On the eve of Cicero’s inauguration as consul of Rome, a grisly discovery sends fear rippling through a city already racked by unrest. A young slave boy has been felled by a hammer, his throat slit and his organs removed, apparently as a human sacrifice. For Cicero, the ill omens of this hideous murder only increase his dangerous situation: elected leader by the people but despised by the heads of the two rival political camps. Caught in a shell game that leaves him forever putting out fires only to have them ignite elsewhere, Cicero plays for the future of the republic…and his life. There is a plot to assassinate him, abetted by a rising young star of the Roman senate named Gaius Julius Caesar—and it will take all the embattled consul’s wit, strength, and force of will to stop the plot and keep Rome from becoming a dictatorship.
In this gripping second installment to his ancient Rome trilogy (after Imperium), bestseller Harris proves once again that politics is an ugly game. Beginning in 63 B.C.E. and told by Cicero's slave secretary, Tiro, this complex tale continues to chronicle Cicero's political career as he charms, co-opts, and bribes his way into the exalted position of consul, ruler of Rome.

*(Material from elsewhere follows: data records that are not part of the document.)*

Predictions of a model fitted to DFT for possibly hypothetical materials.

Within ML-r2SCAN+U and HSE06, Co2FeGa8O24V4 [P-1] is found to have a low-frequency dielectric constant of 18.

Within ML-r2SCAN, Ba3CrN4 [Pbca] is found to have a low-frequency dielectric constant of 19.

BaBrSe4Sn [Ama2] was studied in ML-r2SCAN and r2SCAN+rVV10, where its low-frequency dielectric constant equals 11.

Within ML-r2SCAN+U and HSE06, MnO8Si2Sr2 [P-1] is found to have a low-frequency dielectric constant of 10.

CeGd3Rb6S3Te9Y2 [C2/m] was studied in ML-r2SCAN and r2SCAN+rVV10, where its low-frequency dielectric constant equals 12.

Within ML-r2SCAN, Na2Cr2O7 (sodium bichromate) [P-1] is found to have a low-frequency dielectric constant of 7.

AlBaIO6 [P312] was studied in ML-r2SCAN, where its low-frequency dielectric constant equals 9.

Within ML-r2SCAN, RbScMo2O8 [C2/m] is found to have a low-frequency dielectric constant of 8.

Within ML-r2SCAN+U and HSE06, LiMg2O5 [Cmc21] is found to have a low-frequency dielectric constant of 7.

ZnP2 (zinc diphosphide) [P43212] was studied in ML-r2SCAN, where its low-frequency dielectric constant equals 10.

Within ML-r2SCAN, FeB2 (iron diboride) [Pnma] is found to have a low-frequency dielectric constant of 53.

NbO6TiY [P-1] was studied in ML-r2SCAN, where its low-frequency dielectric constant equals 22.

Within ML-r2SCAN, Ge3InN5 [P21/c] is found to have a low-frequency dielectric constant of 13.

Within ML-PBEsol+U, Ba3CaO6Os [P21] is found to have a low-frequency dielectric constant of 19.

Within ML-PBEsol+U, HfNi2O4 [Fd-3m] is found to have a low-frequency dielectric constant of 11.

Within ML-r2SCAN and r2SCAN+rVV10, Cd3SSe4Zn2 [Imm2] is found to have a low-frequency dielectric constant of 10.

Although Cicero is known as a brilliant politician and philosopher, he was also a slick manipulator and shameless schemer, competing with equally sneaky rivals Caesar, Pompey, and Crassus. Cicero realizes that as the empire expands, the greatest threat to Rome comes from within, plotted by well-financed conspirators bent on turning the republic into a dictatorship. With fabulous oratory and trickery, Cicero uncovers and crushes an insurrection, exposing himself to great danger and possible assassination. Riots, murder, civil unrest, corruption, treachery, and betrayal mark Cicero's political legacy, resulting in a battle between him and Julius Caesar. Throughout, however, Tiro remains loyal and remarkably astute, recognizing that it is "an act of madness for a man to pursue power when he could be sitting in the sunshine reading a book."